Finally, five Japanese railway companies commit to taking bids from EU railway equipment exporters (i.e. Alstom and Siemens).


Interestingly, the EU also offers specific concessions to Japan on public procurement. France in particular adds entities such as Paris’s flagship Louvre museum to the list of public entities requiring to let Japanese companies bid for contracts. Japan also gets commitments to get fair treatment when its own railway suppliers (i.e. Hitachi) bid for contracts in Europe.


Regulatory cooperation and other regulatory areas


Other disciplines included in the agreement cover state-owned enterprises, competition policy and subsidies, as well as intellectual property rights. On intellectual property ACTA like provisions on enforcement of intellectual property protection and 70 year copyright protection are included.

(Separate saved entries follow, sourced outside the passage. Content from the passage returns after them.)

At the PET-MAD-S 1.6+D3(BJ) (machine-learned potential) level, ordered MgSe0.5Te0.5 in No. 166 shows a bulk modulus K of 57 GPa.
At the PBEsol level, BiZr2NaTe2 in No. 166 shows a bulk modulus K of 47 GPa.
According to PET-OMat-S (machine-learned potential), ordered Mo0.75W0.25O3 in No. 1 has a bulk modulus K of 41 GPa.
At the PBEsol level, Y3Fe2Cd in P4/mmm shows a bulk modulus K of 65 GPa.
According to PBEsol, PtRh2YB in No. 123 has a bulk modulus K of 203 GPa.
At the rVV10 level, ScNa2O6I in No. 148 shows a bulk modulus K of 120 GPa.
According to PBEsol, ordered Al0.5Ga0.5Pd in No. 63 has a bulk modulus K of 165 GPa.
According to HSE06, GaPtCa2O6 in No. 148 has a bulk modulus K of 181 GPa.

The text includes a chapter on good regulatory practices and regulatory cooperation – that was a key ask by Japan. The influence of TTIP can be strongly felt on the working of the text. It covers mainly information exchange (early notice of measures, impact assessments) and largely voluntary cooperation between the EU and the Japanese government.


The agreement includes a now obligatory chapter on labour and environment,  committing both sides to abiding by core international labour conventions and multilateral environmental conventions, with the 2015vParis agreement on climate receiving particular attention. The chapter will be subject to review in future. There’s also a chapter on corporate governance.

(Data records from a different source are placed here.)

Task: estimate the r2SCAN+rVV10 result for monoclinic GeLi₂PbTe₄ [Cm, monoclinic].
Answer: effective hole mass along a direction 4° from the a axis 1.1 m₀ and effective mass of holes in the plane normal to that direction 0.41 m₀

Task: estimate the r2SCAN+U result for orthorhombic manganese tungsten oxide MnWO₄ [Cmcm, orthorhombic].
Answer: hole effective mass along the c axis 10 m₀, b-axis hole mass m_h,b 10 m₀ and m*_h,a 20 m₀

Task: estimate the r2SCAN+rVV10 result for monoclinic rubidium bismuth uranium sulfide Rb₂Bi₂US₆ [C2/m, monoclinic].
Answer: m*_h,a 8.4 m₀

Q: What does r2SCAN+U give for tetragonal chromium hafnium fluoride CrHfF₆ [I4/mmm, tetragonal]?
A: The hole eff. mass (ab plane) is 16 m₀ and the hole effective mass along the c axis is 1.1 m₀.

Task: estimate the r²SCAN result for monoclinic barium rhodium sulfide BaRh₄S₈ [C2/m, monoclinic].
Answer: effective mass of holes at an angle of 2° to [101̄] 1.6 m₀, effective mass of holes at an angle of 21° to [101] 2.3 m₀ and b-axis hole mass m_h,b 2.7 m₀

Q: What does r2SCAN+U give for rhombohedral zinc vanadium oxide Zn₂V₃O₈ [R3̄m, rhombohedral]?
A: The hole eff. mass (ab plane) is 2.7 m₀.

Task: estimate the r²SCAN result for triclinic AgAs₃H₂O₉ [P1̄, triclinic].
Answer: effective mass of holes at an angle of 10° to [111̄] 7.9 m₀, effective mass of holes at an angle of 27° to [011] 15 m₀ and effective mass of holes at an angle of 19° to [101] 41 m₀

Task: estimate the r2SCAN+rVV10 result for C7H9NO2S [P1].
Answer: hole effective mass at 19° from the c axis 3.5 m₀, hole effective mass at 22 degrees from the direction perpendicular to the bc plane 7.0 m₀ and hole effective mass at 8° from the normal to the ac plane 31 m₀

Q: What does r2SCAN+rVV10 give for orthorhombic potassium thallium tin bromide KTl₂Sn₂Br₇ [Imm2, orthorhombic]?
A: The m*_h,a is 0.13 m₀.

Task: estimate the r2SCAN+U result for Li2FeO3 [C2].
Answer: b-axis hole mass m_h,b 4.2 m₀ and m*_h,a 6.8 m₀

Q: What does r²SCAN give for paraelectric hexagonal GaO₃Y?
A: The hole eff. mass (ab plane) is 1.6 m₀ and the hole effective mass along the c axis is 1.2 m₀.

Q: What does r2SCAN+U give for orthorhombic magnesium iron chromium oxide MgFeCrO₄ [Imma, orthorhombic]?
A: The hole effective mass along the c axis is 1.8 m₀, the b-axis hole mass m_h,b is 2.0 m₀ and the m*_h,a is 2.1 m₀.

All in all the trade agreement is a major commercial and political step for Japan in particular. For Tokyo, the EU agreement involves requires a significant effort in trade liberalisation – not least in the previously unassailable agricultural sector. This matters even more after the United States pulled out of the Transpacific Partnership in early 2017, after which Japan felt is was left in the cold.

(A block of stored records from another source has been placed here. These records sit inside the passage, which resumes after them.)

Calculated properties

Crystal; Symmetry; Theory; Result
Ti₄CrBi₂; No. 140; r²SCAN; "shear modulus 48.9 GPa; Young's modulus 119 GPa; Poisson ratio 0.22; D_calc 7.77 g/cc; bulk modulus under hydrostatic loading 71.5 GPa; universal elastic anisotropy index 0.11"
Zn2SnSiN4; I-4; r²SCAN; "Si 3p PDOS per atom integrated over occupied states 1.1; centroid of the occupied Si 3p PDOS (E_VBM = 0) -4.47 eV; N 2p PDOS per atom integrated over occupied states 4.6; centroid of the occupied N 2p PDOS (E_VBM = 0) -2.97 eV"
Ca₄BiAsO; No. 107; r²SCAN; "C11 110 GPa; C12 28.3 GPa; C13 24.9 GPa; C33 86.9 GPa; C44 34.3 GPa; C66 43.1 GPa"
Y₂NiPt; No. 11; r²SCAN; "electric field gradient (EFG) Vzz at nickel nuclei -3.48 ×10²¹ V/m²; electric field gradient asymmetry η at the nickel nucleus 0.58; Ni quadrupolar coupling magnitude 13.6 MHz; maximum nickel nuclear quadrupole resonance (NQR) frequency 7.19 MHz"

Commercially, for the EU the agreement is not the most ambitious agreement it ever signed, although many sectors will benefit from better access to a sophisticated market of solvent customers. CETA remains the gold standard here. However the Japan pact does expand the EU’s way of doing things and regulating international trade in areas such as services, geographical indications, auto standards in Asia. It also confirms the EU as a comparatively timid actor in the area of services and digital.